Russia’s central bank opened its first overseas office in Beijing last month, coming one step closer to replacing the U.S. dollar as the world’s reserve currency.
The South China Morning Post reported the new office was part of agreements made between the two countries “to seek stronger economic ties.”
“The opening of a Beijing representative office by the Central Bank of Russia was a “very timely” move to aid specific cooperation, including bond issuance, anti-money laundering and anti-terrorism measures between China and Russia,” Dmitry Skobelkin, deputy governor of the Central Bank of Russia said.
Financial regulators from both countries agreed last May to issue home-currency-denominated bonds in each other’s respective markets, a move that is seen as the beginning of the dethroning of the U.S. dollar, as both countries have stated they would implement a replacement for years.
China opened up its gold market in 2016, an entirely separate system than the COMEX gold futures market in New York and the Over-the-Counter (OTC) trades cleared through the London Bullion Market. China and Russia have both been working to undermine the West and the U.S. dollar since China called for a new world reserve currency in 2009.
A Wikileaks cable titled “China increases its gold reserves in order to kill two birds with one stone” shows that China was already shifting some of its massive foreign holdings into gold and away from the U.S. dollar in 2009. China again began stockpiling gold in 2013, when they bought JPMorgan’s building that previously housed its gold.
The IMF and United Nations have even expressed agreement that it’s time to replace the U.S. dollar as the world reserve currency with what’s known as SDRs or special drawing rights.

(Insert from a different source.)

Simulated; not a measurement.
{"series": "Hf0.5Zr0.5O2 with 4 X on cation sites and 4 Nb on cation sites, in a cell of 32 formula units, stress-free", "what_changes": "the element X", "about": "These values are gathered from the members' own records, and the series may have further members that aren't given here. A pair of members is compared in the methods that have both. The methods disagree on it if two put it in opposite orders, each by more than any stated margin, and it's otherwise too close to tell if one is within that margin. Signs are counted likewise. A percentage is null where the mean size is within the margin. Agreement between methods doesn't show that they're right.", "quantities": [{"quantity": "the monoclinic (P2₁/c) phase's energy over the polar phase's, in meV per formula unit", "methods_and_checks": ["DFT, from structures that the learned potential PET-MAD proposed. Each semilocal functional has its own relaxations, and any other method is a single point on those of r²SCAN+rVV10. The nearest checks against measurements follow, for r²SCAN+rVV10. The tetragonal phase's energy over the monoclinic's at 0 K, against the heats of that change in hot HfO2 and ZrO2: 28% too high on 2 values (mark 30%); the change is 98% off. This missed our marks. Whether the dopants with which one lab found a high remanent polarisation (Y, La, Sr, Ba, Nd, Sm and Er) favour polar over monoclinic HfO2, at 6.25%, more than those with a low one (Al, Ga, In, Mg, Co and Ni): 42 of 42 pairs go the right way. This met our marks. The order within either group wasn't tested. Which way HfO2's phases move with more Y, Sr, Ba, Mg or Ce, against experiment: 5 of 6 go the right way. This met our marks. The wrong one is Mg's."], "members": [{"member": "Al", "r²SCAN+rVV10": -45.0, "r²SCAN": -53.5, "PBEsol": -60.3, "LDA": -53.7, "HSE06": -63.6}, {"member": "Ga", "r²SCAN+rVV10": -39.0, "r²SCAN": -50.4, "PBEsol": -54.0, "LDA": -45.5, "HSE06": -63.4}, {"member": "In", "r²SCAN+rVV10": -26.3, "r²SCAN": -42.0, "PBEsol": -43.2, "LDA": -32.0, "HSE06": -51.9}, {"member": "Sc", "r²SCAN+rVV10": -39.2, "r²SCAN": -55.0, "PBEsol": -56.9, "LDA": -45.8, "HSE06": -64.9}, {"member": "Y", "r²SCAN+rVV10": -20.0, "r²SCAN": -35.4, "PBEsol": -38.7, "LDA": -26.8, "HSE06": -44.6}, {"member": "La", "note": "The polar phase isn't kept in r²SCAN.", "r²SCAN+rVV10": 10.0, "PBEsol": -10.8, "LDA": 1.6, "HSE06": -21.0}, {"member": "Gd", "r²SCAN+rVV10": -14.2, "r²SCAN": -29.0, "PBEsol": -33.1, "LDA": -21.5, "HSE06": -37.0}, {"member": "Lu", "r²SCAN+rVV10": -27.1, "r²SCAN": -42.9, "PBEsol": -45.3, "LDA": -34.1, "HSE06": -51.3}], "agreement": {"margin": 2.0, "all methods": {"on_each_member's_sign": {"agree": 7, "disagree": 1}, "on_each_pair's_order": {"agree": 24, "disagree": 0, "too_close_to_tell": 4}}, "PBEsol against r²SCAN+rVV10": {"on_each_member's_sign": {"agree": 7, "disagree": 1}, "on_each_pair's_order": {"agree": 26, "disagree": 0, "too_close_to_tell": 2}, "mean_difference": -17.7, "mean_absolute_difference_as_percent_of_the_mean_size": 64.1, "mean_absolute_difference_in_changes_between_members_as_percent_of_their_mean_size": 11.4}, "LDA against r²SCAN+rVV10": {"on_each_member's_sign": {"agree": 7, "disagree": 0, "too_close_to_tell": 1}, "on_each_pair's_order": {"agree": 26, "disagree": 0, "too_close_to_tell": 2}, "mean_difference": -7.12, "mean_absolute_difference_as_percent_of_the_mean_size": 25.8, "mean_absolute_difference_in_changes_between_members_as_percent_of_their_mean_size": 5.8}, "HSE06 against r²SCAN+rVV10": {"on_each_member's_sign": {"agree": 7, "disagree": 1}, "on_each_pair's_order": {"agree": 24, "disagree": 0, "too_close_to_tell": 4}, "mean_difference": -24.6, "mean_absolute_difference_as_percent_of_the_mean_size": 89.2, "mean_absolute_difference_in_changes_between_members_as_percent_of_their_mean_size": 18.6}, "r²SCAN against r²SCAN+rVV10": {"on_each_member's_sign": {"agree": 7, "disagree": 0}, "on_each_pair's_order": {"agree": 18, "disagree": 0, "too_close_to_tell": 3}, "mean_difference": -13.9, "mean_absolute_difference_as_percent_of_the_mean_size": 46.2, "mean_absolute_difference_in_changes_between_members_as_percent_of_their_mean_size": 22.0}}}, {"quantity": "the tetragonal (P4₂/nmc) phase's energy over the polar phase's, in meV per formula unit", "methods_and_checks": ["DFT, from structures that the learned potential PET-MAD proposed. Each semilocal functional has its own relaxations, and any other method is a single point on those of r²SCAN+rVV10. The nearest checks against measurements follow, for r²SCAN+rVV10. The tetragonal phase's energy over the monoclinic's at 0 K, against the heats of that change in hot HfO2 and ZrO2: 28% too high on 2 values (mark 30%); the change is 98% off. This missed our marks. Whether the dopants with which one lab found a high remanent polarisation (Y, La, Sr, Ba, Nd, Sm and Er) favour polar over monoclinic HfO2, at 6.25%, more than those with a low one (Al, Ga, In, Mg, Co and Ni): 42 of 42 pairs go the right way.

Then the Asian Infrastructure Investment Bank (AIIB) was planned between 2010-2012, and was fully operational by 2016.
“China has been pushing for the SDR to become more widely used for some time, as a way to challenge the dominance of the dollar without pushing the renminbi as a direct competitor,” Julian Evans-Pritchard, a China economist at Capital Economics in Singapore, told Reuters.
In 2014, Russian and Chinese central banks agreed on a draft currency swap agreement, which allowed them to increase trade in domestic currencies and cut the dependence on the U.S. dollar in bilateral payments made between the two countries. That same year, China’s Foreign Exchange Trade System extended the yuan’s swaps trading to 11 currencies on the interbank foreign-exchange market, Bloomberg reported.
Russia and China furthered the dollar’s divide in 2015, by setting up an alternative to the EU-based global currency messaging and interchange service or SWIFT called CIPS or (China International Payment System.) China then approved the usage of the Russian ruble over the U.S. dollar for its border city Suifenhe City, Heilongjiang Province in a pilot program. Later the same year, the two countries opened up an e-commerce platform called incubator in that same province.
Following years of work, on October 1st, 2016, the Yuan joined the IMF’s SDR currency basket. The IMF did an analysis and concluded that financial instruments denominated in SDR would lower volatility and risk compared to holding assets in individual currencies, as well as save costs. “M-SDRs could, therefore, be attractive to investors and issuers by offering a prepackaged diversification option,” the IMF wrote.
For years now, Russia and China have begun buying gold in massive amounts and dumping U.S. Treasury bonds at an accelerating rate.
Finally there is the BRICS alliance formed of Brazil, Russia, India, China and South Africa – to bypass and overtake the U.S. dollar as the world’s reserve currency.
The current geopolitical tensions between the U.S. deep state and Russia make a lot more sense when you understand Putin is making moves against the globalist golden goose – the U.S. dollar.